Aphex Twin makes its top-100 sales chart.

20160620-othermusic

This white board shows the top 100 albums sold at the excellent record retailer Other Music in its 20 years of existence in downtown Manhattan. The store shuts this week, on June 25, and the board was posted commemoratively at the website brooklynvegan.com yesterday with some light annotation. I first saw the picture when Amon Tobin tweeted about it, saying, “Peace out Other Music. There will never be another store that can move over 1000 copies of an Amon Tobin record.” There’s only one Aphex Twin record on the board, and while the photo cuts off, it appears to be Selected Ambient Works Volume 2. All it says is “Ambient” with what looks like the “2” truncated mid-numeral (a reading confirmed by that Brooklyn Vegan post).

20160620-othermusic copy

When Bloomsbury published my 33 1/3 book on Selected Ambient Works Volume 2 in 2014, one bit of feedback that confused me was from people who couldn’t understand why I hadn’t written instead about the earlier Selected Ambient Works, or the album titled Richard D. James Album, or another of his releases. My response was usually along the lines of “I wrote about this record because it’s the record that captured my imagination.” What interested me about the Other Music board is that no other Aphex Twin record made the list — not only did Selected Ambient Works Volume 2 appear on the top 100, it was the only Aphex record to make that cutoff. As the discussion at Brooklyn Vegan makes clear, Other Music had its own take on culture (“OM was more DJ Shadow or … J. Dilla than the Beasties,” writes Bill Pearis). While consumers were free to buy what they wanted at the store, the store in various ways shaped the tastes of the people who shopped there.

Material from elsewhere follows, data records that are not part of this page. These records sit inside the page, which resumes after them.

First-principles data

Compound	Symmetry	Case	Theory	Result	measured
Mn$_{3}$Sb$_{4}$O$_{6}$F$_{6}$	I$\bar{4}$3m	-	r2SCAN meta-GGA	magnetic moment 0.26 Bohr magnetons per atom	-
ordered W$_{0.75}$Mo$_{0.25}$Se$_{2}$	P$\bar{6}$m2	on the lattice of W3MoS8	DFT-LDA	harmonic mean of the directional hole effective masses 0.806 m_0	-
ordered Mg$_{0.5}$Zn$_{0.5}$O	Cm	-	r2SCAN meta-GGA	computed band gap 2.37 eV	Mg0.5Zn0.5O (alloy, P63mc): band gap 4.5 eV (film)
ordered In$_{0.5}$Ga$_{0.5}$N	R3m	at 1 GPa	DFT-LDA	computed band gap 0.30 eV	In0.5Ga0.5N (alloy, wurtzite, P63mc): band gap 1.75 eV (film, 295 K, optical absorption)
TiMoCN	R3m	-	DFT (PBE)	volume 10.1 Å³ per atom	-
AgIn$_{2}$Sn$_{2}$	Fmm2	at 4 GPa	DFT (PBEsol)	D(E) averaged from about 0.2 eV below to about 0.2 eV above E$_{F}$ 0.438 states/eV per atom	-
Ta3CrO8	Immm	-	DFT (PBE)	computed band gap 0.00 eV	-
NbZrTiO$_{6}$	P3m1	-	DFT (PBE)	formation energy -2.84 eV/atom	-
ordered Mg$_{2}$Si$_{0.5}$Ge$_{0.5}$	P4/mmm	+3% uniaxial strain along [100]	r2SCAN+D3(BJ)	strain-induced change in total energy 6.799 meV atom⁻¹; stress along the uniaxial loading direction (positive for tension) 3.415 GPa	-
MoReS4	P-6m2	-	DFT (PBE)	D(E) averaged from about 0.2 eV below to about 0.2 eV above E$_{F}$ 0.580 states/eV per atom	-
SrMnSbF	P4/nmm	-	DFT (PBE)	magnetic moment 0.00 Bohr magnetons per atom	-
GeSSe	P3m1	-	PBE+D3(BJ)	single-crystal elastic constant C33 33.25 GPa; single-crystal elastic constant C44 10.89 GPa	-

The store was also, in turn, shaped by time. Other Music’s history closely parallels Disquiet.com’s. It launched in 1995, a year before Disquiet.com did, and it was right around the corner from Tower Records. I was still an editor at the Pulse! music magazines published by Tower in 1995 — I joined the company in 1989 and left in 1996, a decision that led me to start Disquiet.com, which turns 20 on December 13, 2016. Tower was based in West Sacramento, and I lived alternately in Davis and Sacramento during my tenure. I’d moved to California from Brooklyn in 1989 to take the job. Selected Ambient Works Volume 2 was released in 1994, a year before Other Music opened.

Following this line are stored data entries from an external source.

Formula & Symmetry & Functional & Magnetisation μ0M in r2SCAN [T] \\
\hline
Co$_{8}$H & #164 & r2SCAN meta-GGA & 1.85 \\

Calculated properties

compound; case; theory; remark; shortest distance from the molecule's Cl to the surface's W [Å]; shortest distance from the molecule's Mo to the surface's W [Å]; height of the precursor's Mo above the undisturbed layer's top heavy atom [Å]; net Bader charge of the adsorbed molecule [e]
bare W(110); "MoCl5 adsorbed on a full inhibitor layer of 1,2,4-triazole (bound by triazole → C2H3N3*; 2.7 per nm²), 1.48 nm² cell"; r2SCAN+rVV10; the inhibitors move aside, over an unknown barrier; 2.49; 2.75; 0.2; -1.65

The culture of a record store, the way you learn about music, is something that online retailers (including streaming services) have failed so far to emulate particularly well. Rdio probably came closest among the streaming companies, and it still went out of business. When you are in a physical record store, you learn from the room, watching what others buy, conversing with clerks, reading short reviews, listening to what’s playing and asking about it. Other Music was a valuable one-room schoolhouse, as record-learning goes. Up until Tower Records closed down, whenever I went back to New York to attend a Bang on a Can festival or interview a musician, or meet with record labels, Other Music was always a stop. It felt a bit like cheating to walk across the street from Tower, but the cheating was always in service of the magazines’ coverage.